The two main functions of this module are `save_checkpoint`, used to save a
sharded checkpoint of a PyTree of jax.Arrays (possibly in a multi-process
system); and `restore_checkpoint`, which restores the values of a PyTree from
a sharded checkpoint.

Sharded checkpoints are made of an index file (with the '.index' suffix), and
a set of data shards (with the '.data-nnnnn-of-NNNNN' suffix). When running the
save and restore functions, each process will handle their corresponding chunks
of each array to save and restore the data in an efficient manner, in a
multi-process system.

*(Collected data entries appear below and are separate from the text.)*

Computed values

We ran RPBE ΔSCF on r2SCAN+rVV10 geometries on a surface W atom (bonded to H and 10 W, and to 2 B of the adsorbate; 0.1 Å above the adsorbate-free surface's top heavy atom) beside reacted B2H6 (split into BH3 (on W), BH2 (on W) and H (on W)) on bare W(110) (coverage 0.88 per nm²) (remark: its lab check passed, but had no case like this; other products may be lower) and found that its Fermi-referenced W 4f7/2 XPS binding energy calibrated to a single measured peak is 31.37 eV and its binding energy offset of the tungsten 4f7/2 photoemission peak from the substrate's own peak is -0.02 eV.
We ran PBEsol ΔSCF on r2SCAN geometries on a W atom (bonded to 1 O at 2.34 Å and 10 W at 2.65 to 3.18 Å; in the electrode's outer plane) in a stack of amorphous SiO$_{2}$ capacitor with W(110) electrodes and 1.8 excess O atoms per nm² (remark: atoms' shifts narrowly missed their lab check; one small model of the interface; the stack has a lower, rebuilt form) and found that its XPS binding energy of W 4f7/2 with respect to the Fermi level, calibrated to a single experimental line is 31.05 eV, its W 4f core-level shift relative to the mean binding energy inside the electrode is -0.10 eV, its initial-state ΔBE(W 4f) vs. mean line in the electrode interior is 0.01 eV and its core-hole screening contribution to the W 4f binding energy shift from the average line position inside the electrode is -0.11 eV.
We ran LAK ΔSCF on r2SCAN geometries on a W atom (bonded to 1 O at 2.04 Å and 10 W at 2.63 to 3.36 Å; in the electrode's outer plane) in a stack of monoclinic HfO2(010) between W(110) electrodes (remark: atoms' shifts narrowly missed their lab check; one small model of the interface) and found that its XPS binding energy of W 4f7/2 with respect to the Fermi level, calibrated to a single experimental line is 31.30 eV and its W 4f core-level shift relative to the mean binding energy inside the electrode is 0.22 eV.
We ran r2SCAN ΔSCF on r2SCAN+rVV10 geometries on a W atom (in F4W; bonded to 4 F, and to Ru of the surface) of reacted WF6 (split into F4W (on Al and Ru) and 2 × F (on Al and Ru)) on bare RuAl(110) (coverage 1.00 per nm²) (remark: its lab check passed, but had no case like this; its calibration, in a metal, may not carry over; other products may be lower; less sure for a transition metal in a compound) and found that its Fermi-referenced W 4f7/2 XPS binding energy calibrated to a single measured peak is 33.63 eV.
We ran PBEsol ΔSCF on r2SCAN+rVV10 geometries on a W atom (in F4W; bonded to 4 F, and to Mo of the surface) of the adsorbed product of the step WF5* → WF4* + F* (earlier: WF6 dissociates at its bond to F) on clean Mo(110) surface (coverage 0.89 × 10¹⁴ cm⁻²) (remark: its lab check passed, but had no case like this; its calibration, in a metal, may not carry over; the product may have lower forms; less sure for a transition metal in a compound) and found that its Fermi-referenced W 4f7/2 XPS binding energy calibrated to a single measured peak is 32.83 eV.
When a W atom (in F4W; bonded to 4 F, and to Ir of the surface) of the adsorbed product of the step WF5* → WF4* + F* (earlier: WF6 dissociates at its bond to F) on bare Ir(111) (coverage 0.98 per nm²) is calculated with r2SCAN ΔSCF on r2SCAN+rVV10 geometries (remark: its lab check passed, but had no case like this; its calibration, in a metal, may not carry over; the product may have lower forms; less sure for a transition metal in a compound), the Fermi-referenced W 4f7/2 XPS binding energy calibrated to a single measured peak is 34.25 eV.
We ran PBEsol ΔSCF on r2SCAN+rVV10 geometries on a surface W atom (bonded to 2 N; 0.4 Å below the surface's top heavy atom; one of 8 alike) of bare tetragonal W2N(001), of the β-Mo2N type (remark: its lab check passed, but had no case like this; the surface is metastable, as it has a lower form; its calibration, in a metal, may not carry over) and found that its Fermi-referenced W 4f7/2 XPS binding energy calibrated to a single measured peak is 31.69 eV.
When a W atom (bonded to 6 F, and to O of the surface) of intact adsorbed WF6 on amorphous HfO$_{2}$ with 6.7 OH groups/nm² (coverage 0.84 × 10¹⁴ cm⁻²) is calculated with HSE06 ΔSCF on r2SCAN+rVV10 geometries (remark: its lab check passed, but had no case like this; one small patch, and a learned potential made the glass; partly dissociated, with a bond stretched by over 18%; its calibration, in a metal, may not carry over; a bond of the surface opens; less sure, as electrons probably drifted into a level that the hole pulls down; functionals disagree widely; less sure for a transition metal in a compound), the W 4f7/2 core-level binding energy (CLBE, from the surface's pre-adsorption vacuum level, aligned to one measured peak) is 42.38 eV.
When a W atom (in Cl3W; bonded to 3 Cl, and to 3 Ru of the surface) of reacted WCl5 (split into Cl3W (on Ru) and 2 × Cl (on Ru)) on clean Ru(0001) surface (coverage 0.99 × 10¹⁴ cm⁻²) is calculated with PBEsol ΔSCF on r2SCAN+rVV10 geometries (remark: its lab check passed, but had no case like this; its calibration, in a metal, may not carry over; other products may be lower; less sure for a transition metal in a compound), the Fermi-referenced W 4f7/2 XPS binding energy calibrated to a single measured peak is 32.00 eV.
When a W atom (bonded to 14 W at 2.70 to 3.25 Å; 3.1 Å into the electrode from the electrode's outer plane that the polarization points away from) in a stack of Hf$_{0.5}$Zr$_{0.5}$O$_{2}$ (orthorhombic) between two W(001) contacts is calculated with LAK ΔSCF on r2SCAN geometries (remark: atoms' shifts narrowly missed their lab check; one small model of the interface), the XPS binding energy of W 4f7/2 with respect to the Fermi level, calibrated to a single experimental line is 31.02 eV and the W 4f core-level shift relative to the mean binding energy inside the electrode is 0.01 eV.
We ran HSE06 ΔSCF on r2SCAN+rVV10 geometries on a W atom (bonded to 6 F, and to O of the surface) of intact adsorbed WF6 on amorphous InGaZnO$_{4}$ with 6.9 OH groups/nm² (coverage 0.86 × 10¹⁴ cm⁻²) (remark: its lab check passed, but had no case like this; one small patch, and a learned potential made the glass; the surface is metastable, as it has a lower form; its calibration, in a metal, may not carry over; a bond of the surface opens; less sure, as electrons probably drifted into a level that the hole pulls down; functionals disagree widely; less sure for a transition metal in a compound) and found that its W 4f7/2 core-level binding energy (CLBE, from the surface's pre-adsorption vacuum level, aligned to one measured peak) is 42.55 eV.
We ran PBEsol ΔSCF on r2SCAN+rVV10 geometries on a W atom (in Cl3HOW; bonded to O and 3 Cl, and to 2 O of the surface) of the adsorbed product of the step O-WCl4* + H2O → O-WCl3(OH)* + HCl (earlier: WCl5 binds at O-H and loses Cl as HCl) on α-cristobalite SiO$_{2}$(101) slab with single (Q3) silanols at a coverage of 4.9 nm⁻² (coverage 0.61 × 10¹⁴ cm⁻²) (remark: its lab check passed, but had no case like this; its calibration, in a metal, may not carry over; the product may have lower forms; about the mean of a spin-split line; functionals disagree widely; less sure for a transition metal in a compound) and found that its W 4f7/2 core-level binding energy (CLBE, from the surface's pre-adsorption vacuum level, aligned to one measured peak) is 40.68 eV.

Sharded checkpoints are also useful for non-partitioned if
the checkpointing is I/O bounded.

"""
import collections
import enum
import functools
import multiprocessing.pool
import os
from typing import Any, Dict, Iterator, List, Optional, Sequence, Tuple

from absl import logging
import jax
from jax import core
from jax import Shard
import numpy as np
from vmoe import multihost_utils
from vmoe import utils
from vmoe.checkpoints import base
from vmoe.checkpoints import serialization
from vmoe.checkpoints import types

__all__ = ['restore_checkpoint', 'save_checkpoint']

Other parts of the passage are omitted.